> [Assignment]
Use the passage on cross-selling to answer these.
(a) What position does Helen Beaumont Manahan hold at BPA Quality UK?
(b) Which role should training inspire team members to assume, according to her?
(c) What kind of group does the passage suggest running with agents to give cross-selling campaigns time and attention?

> [Selected passage]
-------------------------

It’s equally important that a cross-selling campaign complements and even enhances the customer experience – instead of compromising it.

Here are some top tips and ideas for getting cross-selling right for customers:

Train Agents Up as Trusted Advisors

When agents are willing to actively build a relationship with each customer, cross-sales can be a natural outcome, as Helen Beaumont Manahan explains:

Helen Beaumont Manahan, Head of Training and Development at BPA Quality UK
Helen Beaumont Manahan

“Training in this area should serve as inspiration to our team members to assume the role of ‘Trusted Advisor,’ there to guide our customers through use of relevant questioning and attentive listening, to enable us to give tailored selling advice on purchases that are more likely to be the right fit.

“We owe it to our team members to provide regular training and timely product information cascade too, so they stay up-to-date with the full range of products and services on offer, and fully looped in to any promotions available.

What we NEVER want is for our agents to have to find out from customers about new marketing initiatives, new products, or special offers – sadly, we see this all too often.”

Make Sure Agents Know When It’s NOT the Right Time to Cross-Sell

When excited and incentivized, agents can really lean into a cross-selling campaign, but sometimes they’re so eager to beat everybody that they’re selling to every customer – even when it’s not appropriate to do so.

When driven by an incentive for the most sales, some agents stop thinking about “is this the right thing to do?”, they just end up spamming customers to the detriment of the overall customer experience.

The onus is on the leadership team to make sure agents understand when NOT to upsell, but also to remove situations and perceived punishments where agents may feel pressured to cross-sell after handling a difficult conversation (for example).

This behaviour can also be driven by QA checklists driving the wrong behaviour, as inevitably agents will be faced with some tough customer conversations and complaints across their shift.

This can put them in an awkward situation if they know they might get in trouble they don’t then ask their cross-sell question. It can be really cringy when agents get this wrong – especially when these calls are played back in the boardroom.

To overcome this, the onus is on the leadership team to make sure agents understand when NOT to upsell, but also to remove situations and perceived punishments where agents may feel pressured to cross-sell after handling a difficult conversation (for example).

Ask Agents for Their Thoughts in a Focus Group

Another great way to make sure any cross-sell campaign hits the right note with customers is to ask your agents.

Cross-selling campaigns can be a great success when given the time and attention they deserve. One way to do this is to run an agent focus group, asking questions such as “If we introduced this cross-selling campaign, how would this impact your conversations with customers?”

You have to include agents on the journey and show them that it’s not going to get in the way or make their conversations worse, as well as give them the opportunity to make tweaks that will improve the overall customer and employee experience.

For top tips and strategies on how best to gather customer feedback from your frontline agents, read our article: Want Your Frontline Staff to Share More Customer Feedback? Try This!

-------------------------

> [Record extracts]
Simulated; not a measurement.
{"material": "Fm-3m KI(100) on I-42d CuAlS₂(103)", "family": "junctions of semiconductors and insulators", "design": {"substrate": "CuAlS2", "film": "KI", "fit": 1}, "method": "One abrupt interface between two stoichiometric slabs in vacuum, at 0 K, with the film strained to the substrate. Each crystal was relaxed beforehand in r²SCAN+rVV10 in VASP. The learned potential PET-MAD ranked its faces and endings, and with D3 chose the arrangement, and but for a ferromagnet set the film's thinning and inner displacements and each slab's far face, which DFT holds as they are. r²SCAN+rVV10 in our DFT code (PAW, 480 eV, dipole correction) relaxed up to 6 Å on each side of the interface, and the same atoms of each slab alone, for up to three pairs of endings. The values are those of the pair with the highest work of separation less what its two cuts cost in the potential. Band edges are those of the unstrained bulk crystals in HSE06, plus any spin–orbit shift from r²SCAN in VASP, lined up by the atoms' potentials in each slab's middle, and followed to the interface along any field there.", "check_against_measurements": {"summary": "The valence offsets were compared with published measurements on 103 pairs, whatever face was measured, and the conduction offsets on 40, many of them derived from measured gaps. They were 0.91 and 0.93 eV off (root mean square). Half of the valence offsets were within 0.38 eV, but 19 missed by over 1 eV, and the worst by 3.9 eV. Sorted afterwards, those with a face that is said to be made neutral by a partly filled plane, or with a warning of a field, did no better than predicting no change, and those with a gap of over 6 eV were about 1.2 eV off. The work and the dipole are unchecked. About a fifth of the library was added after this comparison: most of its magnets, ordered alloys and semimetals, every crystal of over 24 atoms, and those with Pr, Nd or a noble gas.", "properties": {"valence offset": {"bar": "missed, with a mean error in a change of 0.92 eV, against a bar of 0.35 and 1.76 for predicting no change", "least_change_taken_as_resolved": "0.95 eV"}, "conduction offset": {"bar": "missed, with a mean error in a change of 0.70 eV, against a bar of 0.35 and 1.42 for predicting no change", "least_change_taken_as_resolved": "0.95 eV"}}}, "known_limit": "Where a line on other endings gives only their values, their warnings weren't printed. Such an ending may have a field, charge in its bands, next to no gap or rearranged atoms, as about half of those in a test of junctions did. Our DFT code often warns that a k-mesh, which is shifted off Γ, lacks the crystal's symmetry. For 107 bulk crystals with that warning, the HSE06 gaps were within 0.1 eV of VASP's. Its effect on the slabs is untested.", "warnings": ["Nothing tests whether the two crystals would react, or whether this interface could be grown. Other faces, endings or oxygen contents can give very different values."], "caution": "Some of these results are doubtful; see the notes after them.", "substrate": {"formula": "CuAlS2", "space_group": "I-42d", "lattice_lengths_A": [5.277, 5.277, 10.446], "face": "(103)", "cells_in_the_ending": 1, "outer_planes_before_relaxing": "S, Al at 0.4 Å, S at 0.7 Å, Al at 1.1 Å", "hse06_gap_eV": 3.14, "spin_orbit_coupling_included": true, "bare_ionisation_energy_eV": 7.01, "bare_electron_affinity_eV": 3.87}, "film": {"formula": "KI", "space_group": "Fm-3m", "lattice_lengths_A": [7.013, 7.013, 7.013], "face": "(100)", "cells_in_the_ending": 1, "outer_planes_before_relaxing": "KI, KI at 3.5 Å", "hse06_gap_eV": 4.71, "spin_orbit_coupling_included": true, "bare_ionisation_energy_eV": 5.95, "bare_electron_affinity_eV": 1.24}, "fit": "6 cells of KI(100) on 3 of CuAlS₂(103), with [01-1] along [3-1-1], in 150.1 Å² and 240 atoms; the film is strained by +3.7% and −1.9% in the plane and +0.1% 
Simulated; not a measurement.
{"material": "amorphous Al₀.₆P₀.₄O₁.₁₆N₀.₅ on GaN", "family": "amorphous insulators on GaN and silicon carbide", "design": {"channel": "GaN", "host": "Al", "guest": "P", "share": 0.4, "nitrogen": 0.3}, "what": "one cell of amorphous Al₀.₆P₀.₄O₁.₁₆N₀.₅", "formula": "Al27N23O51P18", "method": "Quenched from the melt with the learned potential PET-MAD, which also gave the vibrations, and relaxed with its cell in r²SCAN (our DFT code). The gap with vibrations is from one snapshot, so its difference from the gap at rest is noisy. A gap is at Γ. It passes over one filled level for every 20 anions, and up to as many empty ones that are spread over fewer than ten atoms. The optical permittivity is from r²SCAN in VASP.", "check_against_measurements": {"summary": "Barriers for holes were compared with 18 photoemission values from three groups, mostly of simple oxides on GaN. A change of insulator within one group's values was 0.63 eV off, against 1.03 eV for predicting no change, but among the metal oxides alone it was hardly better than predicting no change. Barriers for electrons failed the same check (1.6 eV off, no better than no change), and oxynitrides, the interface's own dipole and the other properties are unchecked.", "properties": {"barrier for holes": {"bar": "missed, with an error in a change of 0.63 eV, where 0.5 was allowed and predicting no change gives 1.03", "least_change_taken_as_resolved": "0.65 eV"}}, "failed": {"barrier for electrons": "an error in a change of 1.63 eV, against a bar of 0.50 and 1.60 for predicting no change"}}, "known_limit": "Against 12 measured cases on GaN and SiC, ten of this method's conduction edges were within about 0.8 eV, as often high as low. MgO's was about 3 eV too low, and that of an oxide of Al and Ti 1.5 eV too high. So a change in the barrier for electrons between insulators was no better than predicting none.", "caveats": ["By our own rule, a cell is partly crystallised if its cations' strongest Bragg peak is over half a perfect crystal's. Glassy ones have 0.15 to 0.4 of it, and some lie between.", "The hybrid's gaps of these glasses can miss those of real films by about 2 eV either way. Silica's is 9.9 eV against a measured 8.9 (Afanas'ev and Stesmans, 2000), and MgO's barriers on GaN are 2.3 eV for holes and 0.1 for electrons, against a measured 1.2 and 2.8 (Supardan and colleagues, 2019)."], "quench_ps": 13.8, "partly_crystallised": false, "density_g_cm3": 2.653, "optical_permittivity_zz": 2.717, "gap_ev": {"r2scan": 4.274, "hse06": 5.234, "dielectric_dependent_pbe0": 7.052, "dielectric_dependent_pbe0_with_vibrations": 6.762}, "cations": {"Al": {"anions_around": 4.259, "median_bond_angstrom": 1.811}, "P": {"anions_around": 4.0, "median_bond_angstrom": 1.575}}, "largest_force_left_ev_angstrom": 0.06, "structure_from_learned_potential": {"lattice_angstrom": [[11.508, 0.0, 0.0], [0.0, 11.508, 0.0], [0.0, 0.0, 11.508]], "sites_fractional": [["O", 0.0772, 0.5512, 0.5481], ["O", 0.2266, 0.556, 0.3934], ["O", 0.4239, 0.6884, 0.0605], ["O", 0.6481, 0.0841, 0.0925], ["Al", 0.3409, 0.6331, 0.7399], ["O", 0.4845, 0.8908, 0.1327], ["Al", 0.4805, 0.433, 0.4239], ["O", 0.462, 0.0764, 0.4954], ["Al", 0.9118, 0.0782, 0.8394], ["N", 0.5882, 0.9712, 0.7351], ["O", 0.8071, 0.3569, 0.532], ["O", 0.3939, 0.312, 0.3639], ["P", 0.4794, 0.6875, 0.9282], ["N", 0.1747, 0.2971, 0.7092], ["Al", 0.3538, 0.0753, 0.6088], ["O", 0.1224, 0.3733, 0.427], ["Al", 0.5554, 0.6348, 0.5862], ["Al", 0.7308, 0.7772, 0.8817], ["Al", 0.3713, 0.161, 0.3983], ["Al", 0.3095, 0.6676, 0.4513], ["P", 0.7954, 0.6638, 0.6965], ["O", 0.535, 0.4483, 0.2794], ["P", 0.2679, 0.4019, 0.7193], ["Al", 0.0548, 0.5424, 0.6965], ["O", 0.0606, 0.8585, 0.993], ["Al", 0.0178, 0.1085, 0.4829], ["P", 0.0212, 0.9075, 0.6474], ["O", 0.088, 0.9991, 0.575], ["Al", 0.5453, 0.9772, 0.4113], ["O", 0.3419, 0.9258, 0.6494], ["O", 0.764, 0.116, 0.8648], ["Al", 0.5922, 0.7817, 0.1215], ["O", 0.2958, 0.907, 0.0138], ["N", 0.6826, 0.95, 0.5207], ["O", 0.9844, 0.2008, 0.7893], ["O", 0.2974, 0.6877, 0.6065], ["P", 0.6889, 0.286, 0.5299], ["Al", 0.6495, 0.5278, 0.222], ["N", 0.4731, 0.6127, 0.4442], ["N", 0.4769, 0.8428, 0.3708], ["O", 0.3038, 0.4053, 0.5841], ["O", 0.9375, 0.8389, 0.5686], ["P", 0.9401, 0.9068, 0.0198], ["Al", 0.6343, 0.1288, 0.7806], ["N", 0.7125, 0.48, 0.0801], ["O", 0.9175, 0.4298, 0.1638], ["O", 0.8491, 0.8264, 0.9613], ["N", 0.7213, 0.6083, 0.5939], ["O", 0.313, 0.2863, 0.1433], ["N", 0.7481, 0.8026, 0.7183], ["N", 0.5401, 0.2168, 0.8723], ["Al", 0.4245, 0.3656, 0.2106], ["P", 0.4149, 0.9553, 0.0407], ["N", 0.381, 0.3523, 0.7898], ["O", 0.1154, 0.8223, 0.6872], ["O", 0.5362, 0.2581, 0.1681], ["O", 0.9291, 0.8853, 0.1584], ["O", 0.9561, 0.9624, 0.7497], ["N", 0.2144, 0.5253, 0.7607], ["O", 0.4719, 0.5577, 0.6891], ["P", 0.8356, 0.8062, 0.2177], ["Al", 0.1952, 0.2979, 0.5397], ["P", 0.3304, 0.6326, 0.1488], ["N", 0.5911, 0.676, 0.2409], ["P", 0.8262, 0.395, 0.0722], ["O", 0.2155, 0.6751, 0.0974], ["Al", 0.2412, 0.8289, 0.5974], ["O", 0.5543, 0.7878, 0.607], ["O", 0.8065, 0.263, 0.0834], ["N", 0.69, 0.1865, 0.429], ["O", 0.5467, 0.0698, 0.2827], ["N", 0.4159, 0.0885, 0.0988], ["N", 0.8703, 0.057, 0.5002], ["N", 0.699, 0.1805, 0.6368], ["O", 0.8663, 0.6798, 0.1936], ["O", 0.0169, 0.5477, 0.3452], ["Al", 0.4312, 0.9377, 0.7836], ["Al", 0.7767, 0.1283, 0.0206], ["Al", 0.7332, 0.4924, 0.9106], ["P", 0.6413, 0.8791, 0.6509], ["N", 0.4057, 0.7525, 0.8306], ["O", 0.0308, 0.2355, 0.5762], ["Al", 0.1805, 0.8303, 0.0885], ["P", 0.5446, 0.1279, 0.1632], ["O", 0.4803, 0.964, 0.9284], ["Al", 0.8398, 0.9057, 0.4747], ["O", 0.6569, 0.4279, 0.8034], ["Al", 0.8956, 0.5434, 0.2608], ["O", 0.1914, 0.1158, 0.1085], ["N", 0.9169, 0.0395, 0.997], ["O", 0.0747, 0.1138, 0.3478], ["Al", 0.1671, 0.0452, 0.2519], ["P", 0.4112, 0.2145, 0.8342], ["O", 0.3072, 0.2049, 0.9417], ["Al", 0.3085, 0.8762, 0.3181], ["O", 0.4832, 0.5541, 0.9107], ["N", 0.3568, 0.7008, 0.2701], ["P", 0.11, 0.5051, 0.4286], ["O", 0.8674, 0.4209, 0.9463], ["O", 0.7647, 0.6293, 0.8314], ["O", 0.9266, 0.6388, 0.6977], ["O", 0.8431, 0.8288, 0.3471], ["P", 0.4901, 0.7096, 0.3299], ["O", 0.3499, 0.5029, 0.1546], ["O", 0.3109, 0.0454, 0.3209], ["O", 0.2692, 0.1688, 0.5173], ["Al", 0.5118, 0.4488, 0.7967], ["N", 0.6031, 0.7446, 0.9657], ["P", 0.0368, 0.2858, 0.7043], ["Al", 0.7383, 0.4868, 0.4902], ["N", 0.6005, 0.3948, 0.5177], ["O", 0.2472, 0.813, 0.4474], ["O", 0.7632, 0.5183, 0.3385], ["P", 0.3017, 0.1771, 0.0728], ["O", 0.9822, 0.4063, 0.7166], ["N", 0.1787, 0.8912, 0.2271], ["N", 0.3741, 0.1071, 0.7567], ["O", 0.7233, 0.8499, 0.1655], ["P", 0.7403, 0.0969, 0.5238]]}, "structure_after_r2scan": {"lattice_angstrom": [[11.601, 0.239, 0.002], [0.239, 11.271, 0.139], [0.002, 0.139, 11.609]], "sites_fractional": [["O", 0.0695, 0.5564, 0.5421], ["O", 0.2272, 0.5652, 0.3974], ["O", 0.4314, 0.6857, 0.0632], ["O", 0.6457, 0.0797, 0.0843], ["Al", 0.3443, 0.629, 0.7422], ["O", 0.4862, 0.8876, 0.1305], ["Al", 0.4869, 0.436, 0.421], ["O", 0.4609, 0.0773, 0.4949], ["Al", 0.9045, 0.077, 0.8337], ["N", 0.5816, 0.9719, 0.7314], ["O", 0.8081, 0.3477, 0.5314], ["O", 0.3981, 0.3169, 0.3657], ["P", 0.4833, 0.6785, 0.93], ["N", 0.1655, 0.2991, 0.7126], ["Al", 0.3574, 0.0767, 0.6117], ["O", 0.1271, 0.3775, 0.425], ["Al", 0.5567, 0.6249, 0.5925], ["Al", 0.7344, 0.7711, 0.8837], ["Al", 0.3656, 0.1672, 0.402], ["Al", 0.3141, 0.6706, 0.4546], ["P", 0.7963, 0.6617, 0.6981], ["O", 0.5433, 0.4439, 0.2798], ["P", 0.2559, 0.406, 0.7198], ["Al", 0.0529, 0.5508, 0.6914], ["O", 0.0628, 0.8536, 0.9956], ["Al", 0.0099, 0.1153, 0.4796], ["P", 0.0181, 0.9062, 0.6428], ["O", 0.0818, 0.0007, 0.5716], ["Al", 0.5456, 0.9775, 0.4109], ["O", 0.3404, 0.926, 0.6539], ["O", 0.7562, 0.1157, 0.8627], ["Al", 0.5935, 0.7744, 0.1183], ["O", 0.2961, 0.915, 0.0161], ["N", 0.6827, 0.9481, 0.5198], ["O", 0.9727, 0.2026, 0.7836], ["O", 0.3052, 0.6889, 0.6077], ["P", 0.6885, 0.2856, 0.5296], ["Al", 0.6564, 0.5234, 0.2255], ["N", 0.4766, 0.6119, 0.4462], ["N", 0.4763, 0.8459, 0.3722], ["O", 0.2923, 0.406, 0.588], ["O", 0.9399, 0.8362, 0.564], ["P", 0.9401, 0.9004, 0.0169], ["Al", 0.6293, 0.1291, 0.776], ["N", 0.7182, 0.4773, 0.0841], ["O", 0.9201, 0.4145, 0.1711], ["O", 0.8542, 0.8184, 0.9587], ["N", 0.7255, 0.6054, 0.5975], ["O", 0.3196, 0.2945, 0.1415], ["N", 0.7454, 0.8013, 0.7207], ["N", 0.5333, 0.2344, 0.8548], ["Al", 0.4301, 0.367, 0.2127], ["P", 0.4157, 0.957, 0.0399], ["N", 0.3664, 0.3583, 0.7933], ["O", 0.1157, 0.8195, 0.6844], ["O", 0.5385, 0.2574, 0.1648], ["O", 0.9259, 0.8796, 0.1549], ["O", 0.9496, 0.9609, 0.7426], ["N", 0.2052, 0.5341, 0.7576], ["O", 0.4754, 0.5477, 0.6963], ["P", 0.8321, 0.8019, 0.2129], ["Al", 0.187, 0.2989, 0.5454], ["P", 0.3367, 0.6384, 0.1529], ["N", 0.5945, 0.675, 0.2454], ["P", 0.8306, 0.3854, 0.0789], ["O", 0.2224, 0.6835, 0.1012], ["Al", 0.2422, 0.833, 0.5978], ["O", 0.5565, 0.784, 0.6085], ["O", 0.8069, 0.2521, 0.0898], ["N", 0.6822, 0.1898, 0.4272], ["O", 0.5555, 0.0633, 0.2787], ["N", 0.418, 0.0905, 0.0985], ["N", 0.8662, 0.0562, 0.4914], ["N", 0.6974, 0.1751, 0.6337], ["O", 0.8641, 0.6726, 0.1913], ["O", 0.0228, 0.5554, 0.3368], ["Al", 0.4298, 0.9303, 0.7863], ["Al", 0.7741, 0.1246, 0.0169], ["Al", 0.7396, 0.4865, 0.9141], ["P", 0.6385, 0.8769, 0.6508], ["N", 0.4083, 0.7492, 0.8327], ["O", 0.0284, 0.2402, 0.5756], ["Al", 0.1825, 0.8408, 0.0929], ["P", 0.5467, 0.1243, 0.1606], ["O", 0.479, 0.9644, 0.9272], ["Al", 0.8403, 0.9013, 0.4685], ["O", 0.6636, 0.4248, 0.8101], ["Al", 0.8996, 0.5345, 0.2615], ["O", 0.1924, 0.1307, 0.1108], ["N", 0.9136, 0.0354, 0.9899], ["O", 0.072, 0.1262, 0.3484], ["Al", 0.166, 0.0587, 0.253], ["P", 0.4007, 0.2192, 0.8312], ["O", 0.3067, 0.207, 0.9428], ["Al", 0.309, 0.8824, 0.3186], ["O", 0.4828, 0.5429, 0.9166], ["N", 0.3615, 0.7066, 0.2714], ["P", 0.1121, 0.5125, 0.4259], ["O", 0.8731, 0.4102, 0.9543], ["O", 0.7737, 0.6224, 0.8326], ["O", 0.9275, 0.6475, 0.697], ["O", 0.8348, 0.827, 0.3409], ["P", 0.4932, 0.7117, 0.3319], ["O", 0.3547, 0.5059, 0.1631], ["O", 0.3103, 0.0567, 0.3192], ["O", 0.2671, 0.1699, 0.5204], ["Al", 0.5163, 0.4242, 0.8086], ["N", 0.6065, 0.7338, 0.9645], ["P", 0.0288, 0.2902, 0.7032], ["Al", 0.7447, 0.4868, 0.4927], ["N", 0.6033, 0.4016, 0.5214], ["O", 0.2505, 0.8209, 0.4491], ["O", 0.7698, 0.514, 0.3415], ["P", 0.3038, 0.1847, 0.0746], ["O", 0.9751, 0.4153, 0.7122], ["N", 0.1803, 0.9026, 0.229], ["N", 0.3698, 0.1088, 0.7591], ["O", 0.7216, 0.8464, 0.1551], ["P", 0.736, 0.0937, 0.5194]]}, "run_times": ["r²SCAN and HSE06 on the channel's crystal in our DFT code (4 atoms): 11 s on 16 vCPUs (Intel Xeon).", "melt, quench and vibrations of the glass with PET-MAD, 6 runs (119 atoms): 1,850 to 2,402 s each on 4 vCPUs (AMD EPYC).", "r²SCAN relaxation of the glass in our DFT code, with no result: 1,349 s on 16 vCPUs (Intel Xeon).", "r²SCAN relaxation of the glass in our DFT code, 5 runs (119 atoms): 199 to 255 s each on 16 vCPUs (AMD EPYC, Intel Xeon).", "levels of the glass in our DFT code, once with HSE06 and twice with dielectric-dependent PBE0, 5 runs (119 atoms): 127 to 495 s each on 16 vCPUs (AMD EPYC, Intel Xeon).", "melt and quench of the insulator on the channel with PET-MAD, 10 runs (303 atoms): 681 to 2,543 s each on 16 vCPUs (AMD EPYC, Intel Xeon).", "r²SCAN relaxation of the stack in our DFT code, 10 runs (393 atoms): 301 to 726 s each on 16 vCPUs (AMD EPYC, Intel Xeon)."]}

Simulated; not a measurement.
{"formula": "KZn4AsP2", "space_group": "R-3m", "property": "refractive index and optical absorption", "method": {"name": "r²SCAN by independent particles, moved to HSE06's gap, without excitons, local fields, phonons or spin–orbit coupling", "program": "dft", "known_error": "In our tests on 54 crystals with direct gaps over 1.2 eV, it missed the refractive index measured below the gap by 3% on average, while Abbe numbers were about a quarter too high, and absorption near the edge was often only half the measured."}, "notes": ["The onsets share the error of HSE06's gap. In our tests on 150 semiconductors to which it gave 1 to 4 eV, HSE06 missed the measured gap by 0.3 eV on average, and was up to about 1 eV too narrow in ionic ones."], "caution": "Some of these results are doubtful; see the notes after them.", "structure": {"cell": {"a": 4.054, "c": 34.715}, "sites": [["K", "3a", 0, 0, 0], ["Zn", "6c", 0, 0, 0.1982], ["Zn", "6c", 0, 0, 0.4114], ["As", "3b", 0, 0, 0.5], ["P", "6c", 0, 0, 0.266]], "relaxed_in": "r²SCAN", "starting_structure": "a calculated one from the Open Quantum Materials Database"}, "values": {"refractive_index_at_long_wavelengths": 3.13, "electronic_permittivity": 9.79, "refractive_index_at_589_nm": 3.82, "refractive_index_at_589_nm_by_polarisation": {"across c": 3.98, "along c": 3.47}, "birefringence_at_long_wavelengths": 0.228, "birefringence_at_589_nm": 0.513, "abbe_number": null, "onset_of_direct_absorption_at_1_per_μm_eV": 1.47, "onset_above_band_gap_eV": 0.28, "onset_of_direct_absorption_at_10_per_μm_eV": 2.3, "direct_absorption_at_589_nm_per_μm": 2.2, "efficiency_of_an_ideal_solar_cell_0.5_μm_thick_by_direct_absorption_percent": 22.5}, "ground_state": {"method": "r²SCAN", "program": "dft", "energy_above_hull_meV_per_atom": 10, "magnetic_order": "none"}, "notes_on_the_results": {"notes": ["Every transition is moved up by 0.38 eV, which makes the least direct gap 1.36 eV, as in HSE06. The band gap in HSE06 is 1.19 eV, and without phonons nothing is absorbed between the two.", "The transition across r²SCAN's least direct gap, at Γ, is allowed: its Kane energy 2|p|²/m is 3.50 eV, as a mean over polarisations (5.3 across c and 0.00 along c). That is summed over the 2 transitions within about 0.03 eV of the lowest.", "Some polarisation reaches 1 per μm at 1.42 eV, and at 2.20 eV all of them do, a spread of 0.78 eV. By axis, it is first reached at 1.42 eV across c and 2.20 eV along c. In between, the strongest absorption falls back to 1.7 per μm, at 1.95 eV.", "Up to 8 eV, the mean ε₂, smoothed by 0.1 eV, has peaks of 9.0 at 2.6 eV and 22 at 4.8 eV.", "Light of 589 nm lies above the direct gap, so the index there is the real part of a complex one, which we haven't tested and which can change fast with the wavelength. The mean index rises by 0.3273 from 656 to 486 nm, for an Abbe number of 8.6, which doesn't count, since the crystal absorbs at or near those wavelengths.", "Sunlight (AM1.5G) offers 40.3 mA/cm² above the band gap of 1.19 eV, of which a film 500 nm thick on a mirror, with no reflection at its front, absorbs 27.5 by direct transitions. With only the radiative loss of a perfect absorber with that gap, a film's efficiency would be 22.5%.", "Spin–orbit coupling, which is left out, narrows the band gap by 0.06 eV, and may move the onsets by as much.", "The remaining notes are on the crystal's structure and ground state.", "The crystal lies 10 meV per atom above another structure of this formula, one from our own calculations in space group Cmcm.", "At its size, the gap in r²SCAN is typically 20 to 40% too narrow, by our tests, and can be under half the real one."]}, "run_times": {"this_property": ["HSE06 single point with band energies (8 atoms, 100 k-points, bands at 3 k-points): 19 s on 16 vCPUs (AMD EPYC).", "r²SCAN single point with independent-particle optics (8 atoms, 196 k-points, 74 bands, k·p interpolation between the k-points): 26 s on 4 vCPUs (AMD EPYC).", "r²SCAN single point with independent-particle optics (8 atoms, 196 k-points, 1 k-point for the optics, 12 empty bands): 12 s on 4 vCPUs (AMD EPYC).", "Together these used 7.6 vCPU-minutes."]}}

-------------------------

> [Solution]
(a) Head of Training and Development
(b) The role of "Trusted Advisor"
(c) An agent focus group